#### EXTRACT PROVIDED
Contributing a New Model Architecture to llama.cpp
Prerequisites
- ›Articles 1-5
- ›Familiarity with at least one transformer architecture's forward pass
- ›Basic Python knowledge for the converter step
Contributing a New Model Architecture to llama.cpp
Over the course of this series, we've built a thorough understanding of llama.cpp's internals: the two-library stack, the graph context toolkit, GGML's backend system, the decode pipeline, and the application layer. Now it's time to put that knowledge to work. This article is a practical guide to adding a new model architecture to llama.cpp, covering every file you need to modify and in what order.
Adding a model architecture requires touching five to six files in a specific sequence. We'll use the existing LLaMA model as the reference implementation throughout, since it's the canonical example that most architectures follow.
The End-to-End Model Addition Path
Here's the complete path, from first touch to merged PR:
flowchart TD
S1["Step 1: Architecture Registration\nllama-arch.h + llama-arch.cpp"] --> S2["Step 2: Python Converter\nconvert_hf_to_gguf.py"]
S2 --> S3["Step 3: Tensor Loading\nllama-model.cpp\n(load_hparams + load_tensors)"]
S3 --> S4["Step 4: Graph Builder\nsrc/models/mymodel.cpp"]
S4 --> S5["Step 5: Registration\nllama-model.cpp\n(build_graph + create_memory)"]
S5 --> S6["Step 6: Build & Test\nCMakeLists.txt + validation"]
| Step | Files Modified | Purpose |
|---|---|---|
| 1 | src/llama-arch.h, src/llama-arch.cpp |
Register architecture identifier and tensor names |
| 2 | convert_hf_to_gguf.py |
Write Python converter from HuggingFace format |
| 3 | src/llama-model.cpp |
Add hyperparameter and tensor loading |
| 4 | src/models/{name}.cpp (new file) |
Implement the graph builder |
| 5 | src/llama-model.cpp |
Add dispatch entries for build_graph() and create_memory() |
| 6 | src/CMakeLists.txt |
Add new source file to build |
Step 1: Architecture Registration
Start by adding your architecture to the llm_arch enum in src/llama-arch.h:
enum llm_arch {
// ... existing entries ...
LLM_ARCH_MY_MODEL,
LLM_ARCH_UNKNOWN, // keep this last
};
Then add the string mapping in src/llama-arch.cpp:
static const std::map<llm_arch, const char *> LLM_ARCH_NAMES = {
// ... existing entries ...
{ LLM_ARCH_MY_MODEL, "my-model" },
};
The string "my-model" must match the general.architecture value that your Python converter will write into the GGUF file.
You also need to register tensor name mappings in llama-arch.cpp. This is a large map (LLM_TENSOR_NAMES) that tells the loader how to find tensors by GGUF name. For example:
{ LLM_ARCH_MY_MODEL, {
{ LLM_TENSOR_TOKEN_EMBD, "token_embd" },
{ LLM_TENSOR_OUTPUT_NORM, "output_norm" },
{ LLM_TENSOR_OUTPUT, "output" },
{ LLM_TENSOR_ATTN_NORM, "blk.%d.attn_norm" },
{ LLM_TENSOR_ATTN_Q, "blk.%d.attn_q" },
// ... all weight tensors
}},
Tip: Study the tensor names used by the LLaMA architecture entry as a template. Most transformer models use the same set of tensors—the main variation is in naming and which optional tensors (biases, gate projections, MoE weights) are present.

#### TASK ITEM
Using the article on adding a model architecture to llama.cpp, answer these:
(a) Which existing model serves as the reference implementation throughout?
(b) Which file is modified in step 6 of the table?
(c) What must the string "my-model" match?

#### SUPPLIED RECORDS
Relaxed structures: CuGaSe2

Films of CuGaSe2 with (110) faces were cut to different thicknesses. Each has the bulk's composition, and bare surfaces. The in-plane lattice was held at the bulk's, and all atoms relaxed.

The (110) surface of CuGaSe2 (I-42d), 4.0 Å film, relaxed in PBEsol+D3 (SIESTA):
8
Lattice="6.8094 -0.0142 0 -2.2492 6.4272 0 0 0 15.0439" pbc="T T F"
Se 3.765 2.338 6.067
Se -1.083 5.466 6.539
Ga 3.091 0.359 7.163
Cu 5.612 3.052 7.355
Cu 2.208 3.059 7.688
Ga 6.496 0.352 7.881
Se 2.322 5.459 8.505
Se 0.36 2.345 8.976

The (110) surface of CuGaSe2 (I-42d), 5.9 Å film, relaxed in PBEsol+D3 (SIESTA):
12
Lattice="6.8094 -0.0142 0 -2.2492 6.4272 0 0 0 17.0202" pbc="T T F"
Se 3.434 2.362 6.184
Se -1.166 5.605 6.47
Ga 3.153 0.232 7.131
Cu 5.347 3.293 7.208
Se 0.314 2.406 8.528
Cu 2.932 2.743 8.51
Se 2.39 5.326 8.493
Ga -2.23 6.413 8.51
Cu 3.205 0.281 9.812
Ga 5.376 3.359 9.89
Se -1.117 5.673 10.55
Se 3.457 2.394 10.836

The (110) surface of CuGaSe2 (I-42d), 7.9 Å film, relaxed in PBEsol+D3 (SIESTA):
16
Lattice="6.8094 -0.0142 0 -2.2492 6.4272 0 0 0 18.9966" pbc="T T F"
Se 3.427 2.39 6.091
Se -1.126 5.624 6.46
Ga 3.175 0.308 7.121
Cu 5.285 3.332 7.15
Cu 2.591 2.954 8.279
Se 0.157 2.419 8.509
Ga -2.175 6.406 8.491
Se 2.378 5.438 8.582
Se 3.502 2.224 10.414
Ga -1.05 3.193 10.506
Se -0.968 5.633 10.488
Cu 1.466 6.168 10.718
Cu 6.41 0.119 11.847
Ga 2.05 3.522 11.875
Se -0.002 2.41 12.536
Se 2.302 5.604 12.906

#### THE ANSWER
(a) The existing LLaMA model.
(b) src/CMakeLists.txt
(c) The general.architecture value that your Python converter will write into the GGUF file.